Do you know how long your computer takes to sleep? Are you already using settings to save energy?
PSU departments interested in participating in the Power Management Pilot should contact email@example.com
A computer uses 200 watts of electricity per hour when in use, and only 20 watts when sleeping. Multiply this by all of the computers in offices across Portland State’s campus, and the potential energy savings is significant.
That’s why several PSU departments are participating in a pilot project to reduce the electricity consumed by computers and monitors when not in use. A collaboration between the Office of Information Technology (OIT) and Campus Sustainability Office, the pilot will assess the best ways to enable power management settings on network computers and monitors. These settings save energy by putting the computer and monitor to sleep after a certain period of inactivity. When a computer is in a sleep state, it is like pausing a DVD player—the computer immediately stops what it’s doing, maintains all open documents and programs, and is ready to start again as needed.
The results of the pilot will inform the process of enabling these settings across the entire campus. Participants will set their monitor to sleep after 15 minutes of inactivity, and computer sleeps after 20 minutes of inactivity. Computers used for public display or for remote desktop access will receive augmented settings, or not be affected.
Conserving electricity is an important part of reducing the University’s ecological footprint, as the burning of fossil fuels to produce electricity releases greenhouse gasses that contribute to climate change. This energy savings directly supports the goals of PSU’s Climate Action Plan. This plan charts the course for PSU to be carbon neutral by 2040 through targets such as reducing energy use per square foot to 25 percent below 2000 levels through demand management practices. Conserving electricity used by campus computers and monitors will also save University funds and promote PSU’s institutional sustainability mission.

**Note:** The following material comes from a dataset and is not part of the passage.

## a shorted capacitor of polar (Pca21) Hf0.5Zr0.5O2 (001) between O-ended IrO2(100) electrodes, 8 cation planes thick, ordered alloy, rutile IrO2 strained to fit the film, abrupt single-domain model, polarization counted from cubic fluorite, polarized from bottom to top, with one O moved from the film's outermost layer into the electrode at the top interface, one per 79 Å², neutral cell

Offices currently participating in the pilot include the Planning Sustainability & Real Estate department, the Institute for Sustainable Solutions, Community Environmental Services, and Transportation & Parking Services. Several departments have already completed successful power management pilots, including the Human Resources Department, Oregon Center for Career Development in Childhood Care & Education, and the National Policy Consensus Center. Users in some of these groups found increased security of desktop computers to be an added benefit of enabling power management settings.